Predicting Hits

Last month, Duncan Watts, a professor of sociology at Columbia University, wrote a New York Times article about some work he and two colleagues did on the predictability of hit songs.  The work had much broader applicability than just music, of course, and offers an explanation of why predicting hits (in music, movies, fashion, etc.) is so difficult.

 After noting that “Conventional marketing wisdom holds that predicting success in cultural markets is mostly a matter of anticipating the preferences of the millions of individual people who participate in them,” he goes on to say that

The common-sense view, however, makes a big assumption: that when people make decisions about what they like, they do so independently of one another. But people almost never make decisions independently — in part because the world abounds with so many choices that we have little hope of ever finding what we want on our own; in part because we are never really sure what we want anyway; and in part because what we often want is not so much to experience the “best” of everything as it is to experience the same things as other people and thereby also experience the benefits of sharing.

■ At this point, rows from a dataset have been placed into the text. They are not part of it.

Estimates from a network trained on simulations for known or invented materials (not calculations):

| Compound | Space group | Case | Method | Remark | Result |
|---|---|---|---|---|---|
| SrCuTe2S2O10 | P-1, triclinic | strontium vacancy hopping, ion charge: 2, path: the easiest | ML-r2SCAN on a learned potential's paths | - | migration barrier 1.99 eV |
| Al0.75Ga0.25N/In0.1875Ga0.8125N on GaN(0001) | - | - | ML-HSE06 + SOC | this method failed a lab check | electron barrier from the first layer into the second -1.42 eV |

# Machine-learning estimates (not simulated directly)

According to ML-r2SCAN+rVV10, cubic TaSrSe4 (space group Pm-3m, cubic) has an unscreened free-electron (Drude) plasma energy of 3.16 eV.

formula	space group	case	functional	remark	energy of defect formation with the Fermi level at the gap centre [eV]
AgPbRhF6	P42nm	Pb vacancy, in the growth that favours it most	ML-r²SCAN with HSE06 band edges	further charges may be stable	-0.20
cadmium magnesium selenide CdMg4Se5	R3m, No. 160	vacant Se site (Va_Se), at the allowed chemical potentials that minimize its formation energy	ML-r²SCAN with HSE06 band edges	further charges may be stable	1.52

This idea that what is slightly more popular can become even more popular as a result of that initial popularity, is called “cumulative advantage.”  In the experiment Watts and his colleagues conducted, subjects chose favorite songs in situations in which they knew what songs others had chosen, and in which they did not ( the actual experiment was a bit more complicated, of course). 

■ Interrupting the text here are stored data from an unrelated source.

Compound & Symmetry & Theory & m*_DOS,h [m₀] \\
\hline
trigonal Na2ThAs2 & P-3m1, no. 164 & ML-r²SCAN & 4.1 \\
triclinic Mn(SbO4)F & P-1, no. 2 & ML-r2SCAN+U & 3.77 \\
triclinic SiH36C32N4O7 & P-1, no. 2 & ML-r2SCAN+rVV10 & 9.7 \\
monoclinic tetraphosphorus tetrasulfide (P4S4) & C2/c, no. 15 & ML-r2SCAN+rVV10 & 2.83 \\
Ba2CaZr3Te3O18 & P43212 & ML-r²SCAN & 7.9 \\
monoclinic Sr3Ca4Cd6PbSe14 & P2_1, no. 4 & ML-r2SCAN+rVV10 & 1.35 \\
triclinic CaHfNi2GeO6 & P1, no. 1 & ML-r2SCAN+U & 4.5 \\
monoclinic RbK2AgI4 & P2/m, no. 10 & ML-r2SCAN+rVV10 & 4.5 \\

In all the social-influence worlds, the most popular songs were much more popular (and the least popular songs were less popular) than in the independent condition. At the same time, however, the particular songs that became hits were different in different worlds, just as cumulative-advantage theory would predict. Introducing social influence into human decision making, in other words, didn’t just make the hits bigger; it also made them more unpredictable.

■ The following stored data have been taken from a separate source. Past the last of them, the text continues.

Estimates, from a fitted model

For each compound: ML-estimated refractive index; ML-estimated enthalpy of formation [eV/atom]; ML-estimated bandgap [electron volts]; ML-estimated Debye characteristic temperature [K]; ML-estimated highest zone-center phonon frequency [cm-1]
FeH4(BrO)2 = 1.8, -1.0, 3.30, 250, 2446
NH4TeF3 = 1.7, -1.0, 3.72, 226, 2512
LaPrSe2O = 2.7, -2.8, 1.97, 249, 392
FeH2WO5 = 2.0, -1.6, 2.32, 331, 2319
Sr0.15Ca0.85Co2FeP3O12 = 1.8, -2.4, 2.29, 556, 1138
Rb2Pd4O9 = 2.6, -0.8, 1.31, 280, 666
K3LiFeCl6 = 1.6, -1.9, 3.24, 237, 317
Ba2.7Pb0.3C3Cl2 = 2.0, -1.3, 2.44, 190, 1373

{"formula": "IrRhTiV", "sg": "No. 47", "xc": "ML-r2SCAN", "plasmonic figure of merit −ε′/ε″ at 633 nm": 0.0}
{"formula": "amorphous Sb16Ge14Se70", "xc": "ML-r²SCAN+rVV10", "remark": "a learned potential made the glass", "average distance between bonded atoms [Å]": 2.48}
{"formula": "Ca2AuZn", "sg": "P21/m", "xc": "ML-r2SCAN", "absorption cross section per unit volume of a small sphere in water from 400 to 700 nm [μm²/μm³]": 42}
{"formula": "ScMnGe", "sg": "No. 189", "xc": "ML-r2SCAN", "energy of the lowest plasmon mode [eV]": 16}
{"formula": "InRuY2P", "sg": "No. 123", "xc": "ML-r2SCAN", "elastic constant C12 [GPa]": 55}
{"formula": "Al16Os7Sc6", "sg": "No. 225", "xc": "ML-r2SCAN", "mean interband ε″ (800–2500 nm)": 44}
{"formula": "ZrP", "sg": "R3m", "xc": "ML-r2SCAN", "reflectance at a wavelength of 650 nm [%]": 52}
{"formula": "Hf3Se2", "sg": "No. 7", "xc": "ML-r²SCAN+rVV10", "F_vib(100 K) [meV atom⁻¹]": 22}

The results suggested that predicting the future is not just difficult, but impossible, no matter how much knowledge we have or analysis we do.  Because we can always create a story after the fact about why something was successful, or a hit, we rarely lose our belief in the predictability of the world.  As Watts says, we can’t stop trying to predict the future, but we do need to be more skeptical about both predictions and explanations.  That skepticism holds for predictions of failure too.  Perhaps the best way to look for hits is to launch as many new products as possible in ways that allow you to hold back substantial investment until it’s likelihood of success becomes clearer.  A little early humility may go a long way.